Here the research base is a tad larger. We can start with a 2016 study of Texas’s accountability system by all-stars David J. Deming, Sarah Cohodes, Jennifer Jennings, and Christopher Jencks, published in The Review of Economics and Statistics, and repackaged for a lay audience in Education Next, which found, in the authors’ words, that:

Pressure on schools to avoid a low performance rating led low-scoring students to score significantly higher on a high-stakes math exam in 10th grade….Later in life, they were more likely to attend and graduate from a four-year college, and they had higher earnings at age 25.

The second, a working paper by the University of Michigan’s Daniel Hubbard, finds, in his words, that:

Students who attend high schools with higher value added perform better in college, both in tested and untested subjects; a student who attends a high school one standard deviation above the mean level of value added will have first-year grades about 0.09 grade points higher than the grades of an identical student in an average high school. The effect remains positive and highly significant after a variety of adjustments to deal with selection into college and into high school. This result implies that schools with high value added are not earning those scores by teaching to the test or by reallocating resources toward tested subjects, but instead by preparing students effectively to perform well in the standardized test and beyond.

And what about the studies reviewed by Hitt, McShane, and Wolf? I count just two that fit with my hypothesis, in that they include significant findings for achievement; have data on either college enrollment or graduation; and aren’t looking at idiosyncratic models like early college, selective enrollment, or CTE. Let’s again use the AEI authors’ own words to describe the results:

Chicago Charter High Schools, which “had a positive and significant impact on math scores…and a positive and significant impact on college attendance.”
New York City’s Small Schools of Choice, which “had positive and significant impacts on ELA scores, and positive and significant impacts on high school graduation and college attendance.”

So what to make of the results for high school programs? All four show a clear match between achievement and college enrollment and/or performance. The Texas study found higher achievement led to higher earnings as well.

***

Where do I end up after rummaging through all of these studies?

The research base is very thin—too thin for a serious meta-analysis. With only nine relevant studies, this is clearly a field still in its infancy.
Almost all of the evidence we do have indicates that changes in test scores and in long-term outcomes match. In each of the nine cases, the student achievement impacts and the longest long-term outcomes point in the same direction. Not all of the long-term impact outcomes are statistically significant. But this is still a promising finding.
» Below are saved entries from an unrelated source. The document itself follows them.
LDA predicts that Y4AgZn (P4/mmm, no. 123) has a calculated energy gap of 0.00 eV.
r²SCAN predicts that substitutional F on the O site in Cs2MoOBr5 (I4mm, no. 107) (1/4 substitution) has a net spin magnetization integrated over the cell of 5 μ_B and a maximum atom-resolved spin moment of 1.208 μ_B.
PBEsol predicts that a RhCu5(10-10) slab (R32, no. 155) (5.1 Å thick film) has an electronic density of states near the Fermi level (within about 0.2 eV) of 0.647 states/eV per atom.
HSE06 gives substitutional Sn on the As site in Sc3As2Se (C2/m, no. 12) (1/10 substitution) an electronic density of states near the Fermi level (within about 0.4 eV) of 0.232 states/eV per atom.
PBEsol gives BiGaO3 (Pmc21) an electron effective mass of 0.43 m₀.
HSE06 gives the (010) surface of Mg2Zn2Se3Te (Cm) (8.3 Å film) a surface energy γ of 0.37 J/m^2.
r²SCAN gives MnAl5 (P-62m, no. 189) a lattice parameter a of 4.661 Å, a cell length c of 4.479 Å, a mass density of 3.741 g/cm^3, a mean nearest-neighbor separation of 2.620 Å and a minimum distance between any two atoms of 2.552 Å.
PBEsol gives Ga3NAsSb (Imm2, no. 44) a lowest optical-branch frequency at the BZ center (negative for an imaginary mode) of 43.90 1/cm.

Within r2SCAN+rVV10, a surface Ru atom (bonded to 9 Ru, and to O and C of the adsorbate; level with the adsorbate-free surface's top heavy atom; one of 3 alike) beside intact adsorbed W(CO)6 on uncovered (0001) face of ruthenium (coverage 0.99 per nm²) (remark: at best metastable, as a reacted form is lower) is found to have a Ru-Ru bond length (min) of 2.57 Å, a d_max(Ru–Ru) of 2.76 Å, a Ru–O bond length to the adsorbate of 2.20 Å and a Ru–C bond length to the adsorbate of 2.28 Å.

No doubt this debate will continue; we plainly need a lot more empirical evidence to inform it. In the meantime, the best studies we have indicate that test-based accountability is a smart approach, imperfect as it is, because students who learn more go on to do better in the real world. And yes, that’s what really counts.

* Chalkbeat's Matt Barnum pointed out that the gains in high school graduation rates were actually small and statistically insignificant.